Meet Heidi Lukkarila

Heidi Lukkarila
Heidi Lukkarila. Photo: Renee McGivern.

Heidi Lukkarila is Beton’s new field technician and nondestructive testing specialist. She comes to us with 12 years of experience in field testing and troubleshooting concrete mixtures. She’s worked with construction foremen, finishers, ready-mix concrete producers, and architects to obtain the performance they need from the concrete and make sure it complies with the specifications.

How did you do troubleshooting in the field?

I was responsible for high-performance concrete placements in the south metro of the Twin Cities. These days, concrete mixtures are so complex that it can be hard to sort out what’s causing the problem. Years ago, concrete was basically just cement, water, coarse and fine aggregate, and maybe an admixture or two. Now, though, you’ll have several types of water reducers, maybe a VMA*, a corrosion inhibitor, and more. You’ll usually have two or three cementitious materials, so you’ll have many possible chemical interactions.

The flow of fresh concrete depends not only on the admixtures, but also on the grading of the aggregates. We used to batch aggregates in two fractions—fine and coarse—but now we have at least three for better control of the grading. Some people think that because aggregates are chemically inert, they don’t affect the properties of the concrete. But aggregate grading has a huge effect on workability and finishing characteristics.
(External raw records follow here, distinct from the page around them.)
Q: What does ML-r2SCAN with HSE06 band edges give for the AuZn/SiGe (100) contact (remark: this method failed a lab check)?
A: The electron barrier is 0.84 eV.

Task: estimate the ML-RPBE result for a (10-1)-oriented Ag7Ga3 surface (space group C2/m).
Answer: adsorption energy of H by RPBE 0.34 eV

Task: estimate the ML-r²SCAN result for ZrZn2 (space group Cmmm).
Answer: predicted band gap 0.00 eV

Q: What does ML-r2SCAN+rVV10 give for KGdSiSe4 (space group P21)?
A: The shear modulus is 14.4 GPa.

Q: What does ML-r2SCAN+rVV10 give for a (11-23)-oriented Cd4Te3S surface (space group R3m)?
A: The surface energy is 0.45 J/m².

Task: estimate the ML-r2SCAN+rVV10 result for Rh(001) on N-ended Ta2N(0001) (ε-Fe2N structure) (remark: this method failed a lab check).
Answer: work of separation 3.18 J/m²

Task: estimate the ML-r2SCAN+rVV10 with HSE06 band edges result for lanthanum (111) on a Si-terminated lanthanum oxyorthosilicate (010) substrate.
Answer: electron barrier 1.24 eV

Task: estimate the ML-r2SCAN+rVV10 result for amorphous H66Al34 oxynitride with 47% N (remark: a learned potential made the glass).
Answer: density 3.10 g/cm³

Q: What does ML-HSE06 with spin–orbit coupling give for Hg0.125Cd0.3125Mg0.5625S0.75Te0.25/GaP0.4375Sb0.5625 on InP(001) (remark: this method failed a lab check)?
A: The hole barrier from the first layer into the second is -1.26 eV.

Task: estimate the ML-r2SCAN+rVV10 with HSE06 band edges result for ML bismuth oxybromide/zirconium nitride (100) (remark: this method failed a lab check).
Answer: electron barrier -0.87 eV

Task: estimate the ML-HSE06 result for Na2Ca3La5O8(SO4)2(OH)2Cl (space group C2/c).
Answer: predicted band gap 5.94 eV

Q: What does ML-HSE06 give for Se on P's site in Zn7P10 (space group Fdd2) (remark: further charges may be stable)?
A: The transition level above valence band (+1/0) is 2.09 eV.

Q: What does ML-r²SCAN give for Sb and As on each other's sites in AsSb2 (space group Fddd) (charge: 0)?
A: The energy to exchange two nearby atoms is 0.10 eV.

Q: What does ML-r2SCAN+rVV10 give for Gd3BiO3 (100) [C2/m] on top of SmSI (0001) [R-3m] (remark: this method failed a lab check)?
A: The work of separation is 0.42 J/m².

Q: What does ML-r2SCAN with HSE06 band edges give for V3Rh on AlGaN2(000-1) (remark: this method failed a lab check)?
A: The electron barrier is 1.87 eV.

Q: What does ML-HSE06 give for melt-quenched amorphous (TiO2)0.621(SiO2)0.326(Ta2O5)0.053 (remark: a learned potential made the glass)?
A: The predicted gap with tail states is 4.21 eV.

Task: estimate the ML-r²SCAN result for Ga2B4O9 (space group P-1).
Answer: electronic permittivity by r2SCAN 3.01

Q: What does ML-r2SCAN+rVV10 give for melt-quenched amorphous As43Se57 (at.%) (remark: a learned potential made the glass)?
A: The formation energy is -0.02 eV/atom.

Task: estimate the ML-r²SCAN result for Mg4TcIn8Sn3As16 (space group I-4m2).
Answer: electronic permittivity by r2SCAN 12.2

Task: estimate the ML-r2SCAN with HSE06 band edges result for the IrGa/cadmium telluride (110) contact (remark: this method failed a lab check).
Answer: electron barrier 0.19 eV

Q: What does ML-r²SCAN give for Sr2Nb3Gd (space group Fmmm)?
A: The plasma frequency is 2.55 eV.

Task: estimate the ML-r2SCAN+rVV10 result for bilayer TiZrSe4 (remark: this method failed a lab check).
Answer: work of separation 0.308 J/m²

Task: estimate the ML-r2SCAN+rVV10 result for cadmium tin phosphide (110) [I-42d] on top of cadmium telluride (100) [F-43m] (remark: this method failed a lab check).
Answer: work of separation 0.58 J/m²

Task: estimate the ML-r²SCAN result for Ti in dilute solid solution in Hf (hafnium metal) (space group P63/mmc).
Answer: heat of solution from its element 0.21 eV

Task: estimate the ML-r2SCAN+rVV10 result for melt-quenched amorphous (ZnO)0.553(In2O3)0.176(HfO2)0.271 (remark: a learned potential made the glass).
Answer: formation energy -2.22 eV/atom

Task: estimate the ML-r2SCAN with HSE06 band edges result for the Ni3Sn4/β-Ga2O3 (100) contact (remark: this method failed a lab check).
Answer: electron barrier 0.57 eV

Q: What does ML-r²SCAN give for Ti2PdZn3 (space group P-6)?
A: The shear modulus is 54 GPa.

Q: What does ML-r²SCAN give for a (010)-oriented In2P4H3Rh5 surface (space group Pmc21)?
A: The adsorption energy of N by r2SCAN is 0.72 eV.

Task: estimate the ML-r2SCAN+rVV10 result for melt-quenched amorphous Hf0.73Bi0.22Sr0.05O1.14N0.47 (remark: a learned potential made the glass).
Answer: formation energy -2.71 eV/atom

Q: What does ML-r2SCAN+rVV10 give for Pr6OsBr10 (space group P-1)?
A: The mean electron effective mass is 7.1 electron masses.

Task: estimate the ML-r²SCAN result for Dy2CdGe4O12 (space group P-1).
Answer: hole mass 6.3 m_e

Task: estimate the ML-r²SCAN result for MgLaScZrO6 (space group C2/m) (remark: without LO-TO splitting).
Answer: highest zone-center phonon frequency 718 cm⁻¹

A lot of what I know about troubleshooting is based on experience with how aggregate grading affects flow and how the various admixtures interact. I look at how the concrete behaves in the truck and add admixture until it looks like a bit too much, then add a couple more “glugs”.

How have you used admixtures to get the performance you want?

On one job the customer needed the concrete to flow through the forms without any internal vibration. Ideally we would have used self-consolidating concrete, but there wasn’t time to do the additional mockups we’d have to do. So I increased the dosage of superplasticizer and added VMA to help it flow and keep it consistent. We still needed some external vibration to get it to consolidate. But when the forms were removed, there was no honeycombing.

On another project, a warehouse floor, the slab kept tearing as the finishers were working on it. It was a winter placement, so the ready-mix producer was using some hot water in the concrete, and the warehouse was heated. We needed to slow the reaction so the concrete wouldn’t set too quickly. I added a slump stabilizer—a time-release superplasticizer. That made the concrete easier to place, and the finishers had time to close the surface. The foreman told me the next day that they achieved the highest flatness score he’d seen in his 30-year career—almost a super flat floor. That showed him he could bid on super flat floors in future projects.

I understand you’ve worked with architectural precast concrete. What was that like?

To maintain the consistent appearance people expect from architectural precast, you need to maintain tight control of the materials. Also, the order of batching is important, especially when you’re working with powdered pigments. You have to mix it thoroughly so the color is evenly distributed throughout the concrete. I worked with exposed aggregate finishes. In that application, the color can appear uneven if some areas have more exposed aggregate than others. I inspected the placement of the rebar in the forms to make sure there was enough cover. With thin panels, rebar too close to the surface can cast shadows you can see on the surface. I also inspected the panels afterwards. When we did mockups, I’d go with the architect to check them. That way I could better understand their vision of the finished product.

Can you tell us about an unusual job you worked on?

One time we were supplying the same fiber-reinforced concrete mixture from two different plants. On the way to the jobsite, the concrete from one plant was losing air content, while the concrete from the other plant was gaining air. It turned out the problem was the fibers. They’re processed with a solution that has to be washed off. The two plants were working with different lots of the same fiber. One lot still had residue from the processing solution, and that was entraining air in the concrete. You really have to look at everything to figure out what’s going on.

As you can see, Heidi Lukkarila has a lot of practical knowledge that will serve our clients well. Join us in welcoming her to Beton.